====== SOURCE TEXT ======
More than 20 Chinese PV manufacturers stand to benefit from dramatically lowered dumping margins following the Commerce Department’s administrative review of AD duties covering the period between May 25, 2012, and November 30, 2013.
Among the biggest potential winners of the Commerce Department’s preliminary findings are Yingli, Canadian Solar, Trina Solar, Jinko Solar, Renesola and BYD, which have seen their dumping margins cut down to 1.82%.
In October 2012, the Commerce Department announced AD duties of 31.73% for the Suntech Power group and an 18.32% dumping margin for Trina Solar Energy Co., Ltd., which includes Trina Solar. Fifty-nine exporters received a separate dumping rate of 25.96%, while all remaining Chinese exporters were hit with a hefty final dumping rate of 249.96% -- which remains in place for dozens of other Chinese PV manufacturers.
Speaking to pv magazine, Ray Lian, principle analyst at IHS Solar Research, said, "Assuming the same rates are determined in final review, the group of Chinese companies with the 1.82% dumping margin will benefit the most until rates are changed again in the next round of administrative review."
Lian added that U.S. downstream players would also benefit from lower module costs "as 2015-2016 are considered years of fast growth in the U.S. PV market."
CASE supports reduced tariffs
The Coalition for Affordable Solar Energy (CASE) welcomed the preliminary findings, saying lower rates were a step in the right direction, but stressed that the U.S. market remained “unfairly penalized by tariffs."
Jigar Shah, president of the Washington, D.C.-based industry organization, said CASE applauded “the Department of Commerce for reviewing competitive information and adjusting the tariffs downward.
"Lowering the tariff import tax means more American consumers will be able to afford solar power and more American solar companies will be able to expand their hiring.”
While Shah described the move as “positive news,” he said it did not “solve the underlying problem. The U.S. solar industry remains unfairly penalized by a trade policy that inflates the cost of solar power and has already expanded to include imports from Taiwan.”
Shah called on the governments of the United States and China "to negotiate an end to the trade war for the benefit of all countries involved."
======
— WHAT YOU HAVE TO DO —
Going by the source text, explain why Jigar Shah said that the move, though "positive news," did not "solve the underlying problem." Use one or two sentences.
====== INFORMATION SHOWN ======
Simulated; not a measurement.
{"formula": "Ba2CaAuO6", "space_group": "Fm-3m", "property": "Mössbauer parameters", "of": {"nucleus": "197Au"}, "method": {"name": "r²SCAN", "program": "dft", "known_error": "In our tests on ten salts, and no alloy, its splittings missed the measured ones by 0.4 mm/s on average, and by as much where they were small."}, "notes": ["The parameters are for atoms at rest. They are calculated with harder PAW data than usual. Velocities are for the γ ray of 77.3 keV.", "The hyperfine field rests on the calculated magnetic order, leaves out its orbital and dipolar parts, which can be as large, and isn't given as a value. It has hardly been tested at this nucleus, and may be several times off.", "The values leave out spin–orbit coupling.", "The remaining notes are on the crystal's structure and ground state.", "Without a U, r²SCAN can turn an insulating oxide or halide with moments into a metal.", "r²SCAN can give a metal moments that are too large, or that the real one lacks, and can choose the wrong order."], "values": {"sites": {"Au": {"isomer_shift_mm_per_s": null, "quadrupole_splitting_mm_per_s": 0, "contact_hyperfine_field_T": null}}}, "structure": {"cell": {"a": 8.414}, "sites": [["Ba", "8c", 0.25, 0.25, 0.25], ["Ca", "4a", 0, 0, 0], ["Au", "4b", 0.5, 0.5, 0.5], ["O", "24e", 0.2656, 0, 0]], "relaxed_in": "r²SCAN", "starting_structure": "a calculated one from the Alexandria database"}, "ground_state": {"method": "r²SCAN", "program": "dft", "energy_above_hull_meV_per_atom": 75, "magnetic_order": "ferromagnetic"}, "notes_on_the_results": {"notes": ["At Au the isomer shift comes out as +2.38 mm/s.", "At Au the calculation gives a contact hyperfine field of −24.0 T, counted as positive along the crystal's net spin moment.", "By Löwdin's projections, Au's d orbitals hold 8.45 electrons. These counts move charge from anions to cations, so they compare only between sites with like neighbours, and to about 0.03 electron.", "The isomer shift is against a source in Pt, from the density at the nucleus by a straight line that is fitted to the measured shifts of 12 sites. It misses those by nearly a fifth of their range, so the shift isn't given as a value."]}, "run_times": {"this_property": ["r²SCAN single point with electric field gradients, 2 runs (10 atoms, spin-polarised, 800 eV cutoff): 32 s (14×14×14 k-mesh) and 41 s (11×11×11 k-mesh) on 16 vCPUs.", "r²SCAN single point (10 atoms, 9×9×9 k-mesh, spin-polarised): 22 s on 4 vCPUs (Intel Xeon).", "Together these used 21 vCPU-minutes."]}}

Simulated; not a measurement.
{"formula": "DyPtF7", "space_group": "P2_1/c", "property": "band gap under pressure", "method": {"name": "r²SCAN, from cells of slightly less and more volume with the shape and atoms relaxed, at 0 K", "program": "our DFT code", "known_error": "In our tests of r²SCAN on nine mostly stiff crystals without moments, the gap's dE/d ln V was on average 1.0 eV from the measured one and its dE/dP 7 meV per GPa, though a soft crystal's error per GPa can be many times that; none of those tests used our PAW files with 4f in the core."}, "notes": ["With 4f held in the core, the band edges are those of the other electrons, and the real crystal may have a 4f level between them.", "The slopes leave out spin–orbit coupling, which can change them.", "The remaining notes are on the crystal's structure and ground state.", "Dy is calculated as trivalent, with its 4f electrons held in the core, so their moment and levels are left out. Its PAW file is pslibrary's, regenerated with an added f projector that was set by agreement with VASP.", "The gap in r²SCAN is usually too narrow, but the 4f levels that are left out, above all Pr's and Tb's, can really lie inside a wide gap, and make the real one narrower still.", "With spin–orbit coupling a gap in r²SCAN is usually too narrow, so it needn't be nearer the real one than the gap without.", "The ground state's values with spin–orbit coupling are our DFT code's without it, plus the changes that VASP finds in r²SCAN, since our DFT code can't add it with our PAW files that hold 4f electrons in the core."], "caution": "Some of these results are doubtful; see the notes after them.", "structure": {"cell": {"a": 8.777, "b": 5.438, "c": 11.846, "beta": 117.75}, "sites": [["Dy", "4e", 0.1865, 0.239, 0.2641], ["Pt", "4e", 0.2717, 0.7423, 0.0424], ["F", "4e", 0.0229, 0.7456, 0.9492], ["F", "4e", 0.0342, 0.5948, 0.7315], ["F", "4e", 0.2557, 0.5546, 0.1755], ["F", "4e", 0.2756, 0.0382, 0.1345], ["F", "4e", 0.2756, 0.0616, 0.4577], ["F", "4e", 0.2936, 0.564, 0.4133], ["F", "4e", 0.4795, 0.2269, 0.3604]], "relaxed_in": "r²SCAN", "starting_structure": "a calculated one from the Materials Project"}, "values": {"gap_slope_with_pressure_meV_per_GPa": null, "gap_slope_with_log_volume_eV": null, "least_direct_gap_slope_with_log_volume_eV": -2.04, "hydrostatic_bulk_modulus_GPa": 56.7}, "ground_state": {"method": "r²SCAN", "program": "our DFT code", "energy_above_hull_meV_per_atom": 0, "band_gap_eV": 2.95, "band_gap_with_spin_orbit_eV": 2.75, "magnetic_order_without_4f_moments": "none"}, "notes_on_the_results": {"notes": ["With 2% less and more volume (steps of 0.02 in ln V), and the shape and atoms relaxed, the pressure changes by +1.17 and −1.10 GPa, which is a bulk modulus of 56.7 GPa. Each 1% of volume changes a by 0.28%, b by 0.60% and c by 0.12%, and the angles too.", "The r²SCAN gap changes by +33 meV when squeezed and by −41 meV when stretched. Those make no single slope, as the bottom of the conduction bands moves to another k-point when stretched. The squeezed side alone gives a dE/d ln V of −1.65 eV and the stretched side −2.05, and neither counts as a result.", "The least direct gap changes by +42 meV when squeezed and by −39 meV when stretched, so its dE/d ln V is −2.04 eV and its dE/dP is 35.9 meV per GPa.", "The remaining notes are on the crystal's structure and ground state.", "The ground state's band edges weren't searched for again with spin–orbit coupling, so its gap with that may be too wide."]}, "run_times": {"this_property": ["Our DFT code, r²SCAN relaxation in a fixed cell, 7 runs (36 atoms, 80 k-points): from 47 s (3 steps) to 2.0 min (5 steps) on 16 vCPUs (Intel Xeon), summing to 9.4 min.", "Our DFT code, r²SCAN single point with band energies, 3 runs (36 atoms, 24 k-points): from 12 s to 15 s (both of those: bands at 36 k-points) on 16 vCPUs, summing to 40 s.", "Together these used 2.7 vCPU-hours."]}}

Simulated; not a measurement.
{"formula": "Na4ZnNp3N8", "space_group": "R-3m", "property": "band gap", "method": {"name": "HSE06, without phonons or spin–orbit coupling", "program": "dft", "known_error": "We have no test on such magnets, and in our tests on four magnetic dioxides of actinides HSE06 missed the measured gap by 0.3 eV on average."}, "notes": ["Whether the gap is direct is left open, since the calculated cell is nearly 4 copies of a smaller one, whose bands it folds together.", "Spin–orbit coupling, which is left out, splits a partly filled f shell, and may change this gap markedly.", "The remaining notes are on the crystal's structure and ground state.", "One of its competing phases is an azide, and r²SCAN makes azides too stable beside N₂. So an azide can seem stable though the real one would release energy by giving off N₂.", "A partly filled 5f shell has several states in r²SCAN, and a calculation can end in one that is up to 0.1 eV per atom above the lowest, with another gap and another ranking of the magnetic orders.", "The ground state's moments on neptunium are the spins alone, without the orbital moments that spin–orbit coupling brings. The real moments on neptunium, and their order, may be quite different, or they may vanish.", "r²SCAN puts the filled 5f levels of neptunium too high and the empty ones too low, so the real gap may be much wider than r²SCAN's.", "r²SCAN can choose the wrong magnetic order, or give one to a crystal that really has none."], "caution": "The crystal's structure or ground state is in some doubt; see the notes after the results.", "values": {"band_gap_eV": 1.93, "gap_type": null, "least_direct_gap_eV": null, "band_gap_with_spin_orbit_eV": null}, "structure": {"cell": {"a": 6.759, "c": 16.721}, "sites": [["Na", "3a", 0, 0, 0], ["Na", "9e", 0.5, 0, 0], ["Zn", "3b", 0, 0, 0.5], ["Np", "9d", 0.5, 0, 0.5], ["N", "6c", 0, 0, 0.2299], ["N", "18h", 0.1535, 0.8465, 0.1042]], "relaxed_in": "r²SCAN", "starting_structure": "a calculated one from the Alexandria database"}, "ground_state": {"method": "r²SCAN", "program": "dft", "energy_above_hull_meV_per_atom": 54, "band_gap_eV": 0.95, "band_gap_with_spin_orbit_eV": 0.69, "magnetic_order": "ferrimagnetic", "kind_of_order_is_decided_in_this_method": false}, "notes_on_the_results": {"notes": ["HSE06 with spin–orbit coupling isn't set up here for magnets. The change that the coupling makes in r²SCAN would leave a gap of 1.67 eV, but what it does to this partly filled shell there needn't hold in HSE06.", "The remaining notes are on the crystal's structure and ground state.", "The magnetic order is undecided, since the lowest states are too close to rank with confidence."]}, "run_times": {"this_property": ["HSE06 single point with band energies, 2 runs (16 atoms, 3×3×3 k-mesh, bands at 5 k-points, spin-polarised): 2.1 to 3.1 min each on 16 vCPUs (Intel Xeon).", "PBEsol+U single point, 2 runs (16 atoms, 16 k-points, spin-polarised): 21 to 46 s each on 4 vCPUs (Intel Xeon).", "PBEsol+U search for the lowest filling of the orbitals (16 atoms, 16 k-points, spin-polarised, light settings): 39 s on 4 vCPUs (Intel Xeon).", "Together these used 91 vCPU-minutes."]}}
======
— RESULT BELOW —
Shah said the U.S. solar industry is still unfairly penalized by a trade policy that inflates the cost of solar power. He added that this policy has already expanded to include imports from Taiwan.